Octo Finissimo Tourbillon Chronograph Skeleton Automatic (2020)
Though it’s name is a mouthful, the amount of clever trickery that Bulgari packed into this watch makes the nomenclature far less of a bother. This time around, Bulgari went after a record that, to be fair, didn’t carry much competition. It arrived nonetheless as the world’s thinnest tourbillon chronograph — a record none have since attempted to contest. At 7.4mm thick, it’s not nearly as slender as its siblings thus far, but it’s fair to say that combining a tourbillon escapement and the necessary gearing required for a chronograph is not a task to be taken lightly. What remains baffling to this day is one special technique deployed by the brand to save space. Rather than using a conventional crown — one that its owner would pull out in order to set the time — a switching geartrain is deployed via the lower pusher on its case, allowing said owner to toggle between winding and time setting functions.

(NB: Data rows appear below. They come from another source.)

DFT results

## tetragonal SrNiAlGe2 (I4mm)
BLYP results
E_f: -0.45 eV atom⁻¹

## tetragonal HfZn2Sb (I-4m2)
MACE-MPA-0 (machine-learned potential) results
E_f: -0.22 eV atom⁻¹

## trigonal HfSn2S4Se2 (P-3m1)
r2SCAN+rVV10 results
E_f: -0.96 eV atom⁻¹

## rhombohedral HfTeH2 (R3m)
RPA@r2SCAN results
E_f: -0.54 eV atom⁻¹

## 3R-molybdenum ditelluride
rVV10 results
E_f: -0.18 eV atom⁻¹
measured: MoTe2 (P21/m): formation enthalpy = -84 kJ/mol (powder, 298.15 K, quoted from O'Hare and Hope)

## Be2ZnCdSe4 (Pm)
PET-OMat-S (machine-learned potential) results
E_f: -0.69 eV atom⁻¹

## monoclinic BiSb3Te6 (Pm)
MACE-MPA-0+D3(BJ) (machine-learned potential) results
E_f: -0.17 eV atom⁻¹

## rhombohedral CaLaAsTe (R3m)
PET-OMAD-S (machine-learned potential) results
E_f: -1.48 eV atom⁻¹

## ScAsO4 (P21/c)
PBEsol results
E_f: -2.28 eV atom⁻¹

## monoclinic Sb3PS2Se4 (Cm)
rVV10 results
E_f: -0.19 eV atom⁻¹

## NbPtGe (P21/m)
PET-OMat-S (machine-learned potential) results
E_f: -0.43 eV atom⁻¹

## Zr4C3P (Pm-3m)
HSE06 results
E_f: -0.93 eV atom⁻¹

## Al4N3P (P-43m)
PET-OMAD-S (machine-learned potential) results
E_f: -0.98 eV atom⁻¹

## orthorhombic Hf2ZrVZn2Ga2 (C222)
HSE06 results
E_f: -0.28 eV atom⁻¹

## tetragonal Sr2Fe2OS2H2 (I4/mmm)
r2SCAN results
E_f: -1.20 eV atom⁻¹

## rhombohedral Ca2BiBr (R-3m)
HSE06 results
E_f: -1.42 eV atom⁻¹

## perovskite YGaO3 (Pnma)
r2SCAN results
E_f: -3.01 eV atom⁻¹

## trigonal K3Ta2NbO9 (P-3m1)
r2SCAN results
E_f: -2.87 eV atom⁻¹

## monoclinic Ga5P3As2 (C2)
r2SCAN results
E_f: -0.50 eV atom⁻¹

## orthorhombic pentacopper silicide (Cmmm)
PBEsol results
E_f: -0.08 eV atom⁻¹

## monoclinic KH2N (P21/m)
HSE06 results
remark: doubtful: it includes the strain energy of another functional's geometry
E_f: -0.36 eV atom⁻¹
measured: formation enthalpy = -129 kJ/mol (298 K)

## tetragonal Rb2CdF4 (I4/mmm)
PBEsol results
E_f: -2.51 eV atom⁻¹

## tetragonal Li7O2Cl3 (I4/mmm)
PBEsol results
E_f: -1.87 eV atom⁻¹

## orthorhombic TiMoN (Pmn21)
BEEF-vdW results
E_f: -0.83 eV atom⁻¹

Q: What does GGA-PBEsol give for GaAl2As3 (I-4m2)?
A: The unit-cell parameter a is 4.018 Å, the cell parameter along the c axis is 16.99 Å, the mass per unit volume is 4.220 g/cm3 and the avg. NN distance rNN is 2.457 Å.

Q: What does GGA-PBE give for Sc2Zn2CP2 (No. 187) (-3.6% isotropic strain within the (0001) plane)?
A: The unit-cell parameter a is 3.672 Å, the cell parameter along the c axis is 9.673 Å, the mass per unit volume is 4.331 g/cm3, the avg. NN distance rNN is 2.235 Å, the smallest first-neighbour distance of scandium is 2.120 Å and the longest Sc bond length in the first coordination shell is 2.836 Å.

Task: estimate the GGA-PBE result for DyNd4Ni6Pb11 (No. 65).
Answer: unit-cell parameter a 15.39 Å, cell length b 16.06 Å and cell parameter along the c axis 4.278 Å

Task: estimate the GGA-PBE result for TaNb4C5 (No. 166).
Answer: unit-cell parameter a 3.170 Å, cell parameter along the c axis 38.84 Å, mass per unit volume 9.030 g/cm3, avg. NN distance rNN 2.238 Å, smallest first-neighbour distance of carbon 2.231 Å and longest C bond length in the first coordination shell 2.254 Å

Octo Finissimo Perpetual Calendar (2021)
From a simple time-only indication, to an extremely practical Chronograph GMT, the next logical step after so many record breakers was to go after the record to beat all records: the perpetual calendar. To simply make a conventional layout perpetual calendar watch in the Octo Finissimo case simply wouldn’t do, so Fabrizio Buonamassa Stigliani set to work and developed a new and clever way to display a calendar function that suits the brand’s design language. The end result is wonderfully simple. The date — the part of the calendar you’re likely to be looking for first, occupies the upper quadrant of the dial using a large retrograde pointer indication.. The lower segment of the dial splits the day of the week and current month displays between a pair of large subdials. finally, another retrograde hand acts as a leap year indication. The most impressive part? The watch is 0.15mm thinner than the simple Octo Finissimo Automatic, coming in at a flat 5mm.
Octo Finissimo Ultra
With a name like Ultra, you know you’re looking at a rather high benchmark. Here’s where things get wild. Remember how we mentioned the movement of the 2014 Tourbillon Manual was 1.95mm thick? Well, the entirety of the Ultra is even thinner than that. An entire mechanical watch, thinner than a Loonie. You’ll note the two separate dials for hours and minute — a way to cut thickness by not having to stack hands. You’ll also notice a lack of a crown, small gear teeth stick out of either side of the watch — one for time setting, and one for winding. Should you flip it over, there’s nothing at all to see — its caseback is made of tungsten carbide (for added rigidity), and acts as the mainplate of the movement. It’s an incredible masterclass of ultra-thin innovation in a package that’s still a wearable and functional timepiece. You’ll note the QR code on its mainspring barrel cover. When scanned, it leads leads to a video about the watch, with an NFT attached that makes it specific to that particular watch, as well as other assets. Though it carries a sticker price north of $500,000 Canadian, Bulgari is confident enough in the execution that 10 pieces produced and sold.